There was no #65 listed in the available record, but William Taylor was listed as the MG above #64.
It is highly likely that that one was actually Bridget in her original trim, as my gramps would’ve taken delivery of her exactly one month before that date in Bridgeport & no doubt he’d have driven straight to Wisconsin, possibly as part of the Cunningham caravan out of Fairfield County.
Alas, Bill Spear showed up with an Osca & that was that. Here’s a shot of him & that car apparently taken at Watkins Glen a few weeks later. (The crash on that weekend of course ended pure street racing for good). At Elkhart Lake Spear averaged 66.2 mph, according to this site which fills in some of the known background. Second place was Karl Brocken driving one of those infernal Porsches (probably Jack Horner’s #79). Third place went to John Von Neumann, also in a Porsche (#11). Among MG drivers finishing were the fifth place (#67, William Lloyd, also of the Cunningham team), sixth place (Jack McAfee–not listed on the above referenced sheet), seventh place (#87, Robert Salzgabre), ninth place (#51, Norman Carlson), and tenth place (Fred Allen, number not listed).

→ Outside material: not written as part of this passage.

Properties predicted by machine learning for real and hypothetical materials (not calculations)

ML-r2SCAN run on Ga₇AuCs₂ [R-3m], (0001) facet finished: E_vac − EF = 1.7 eV
ML-HSE06 + spin-orbit coupling run on In₀.₁₈₇₅Al₀.₇₅Ga₀.₀₆₂₅As/germanium interface, pseudomorphic on GaAs(001) (remark: this method failed a lab check) finished: VBO (first layer relative to the second layer) = -1.0 eV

Here’s an interesting take on the Von Neumann Porsche, which was actually a chopped ’51 356 coupe with a 1500 cc engine and (possibly) upgraded brakes. Here’s a much more recent shot of that famous survivor:
Gramps was enthusiastic but not much for following rules and something of a skinflint (by necessity; the family lived in a walk-up apartment). He had neither the temperament nor financial wherewithall to be SCCA material.
Cunningham and his team would have noticed the green MG shadowing the team’s trucks like a fighter escort on a bombing mission. Gramps would’ve probably shown some speed during the 1,000-mile treck.
Cunningham already had an MG in the stable but Lloyd was racing that. Gramps wanted to race but, with no SCCA membership he’d be barred. Lending his brand new semi-factory semi-special would not have been easy unless it was to an experienced–and obviously very rich–player. That Cunningham himself apparently drove Bridget in this race would have been an honor for gramps.
The other possibility, of course, is that gramps talked Cunningham into claiming the car as part of his own roster and that Chester Griffin drove Bridget himself, flying Cunningham’s flag and his number.
Either way, it explains the little scrap of paper with the signature on it that I found behind the flask in the Gentlemen’s Emergency Kit that came in Bridget’s glovebox, courtesy of the boys at BCW.
I envision a little paddock-side introduction, discussion & perhaps a toast from the flask, after which Cunningham signed the autograph. The GEK was removed from the car soon after and stored for over 60 years. . . .
That Bridget apparently did not finish that first race we’ll put down to sorting issues. Given that gramps had only had the car for four weeks, the engine would have barely been run-in before that first race–if, indeed, it had been run-in at all!
Perhaps the trip itself was gramps’ way of “running in” his new sports car.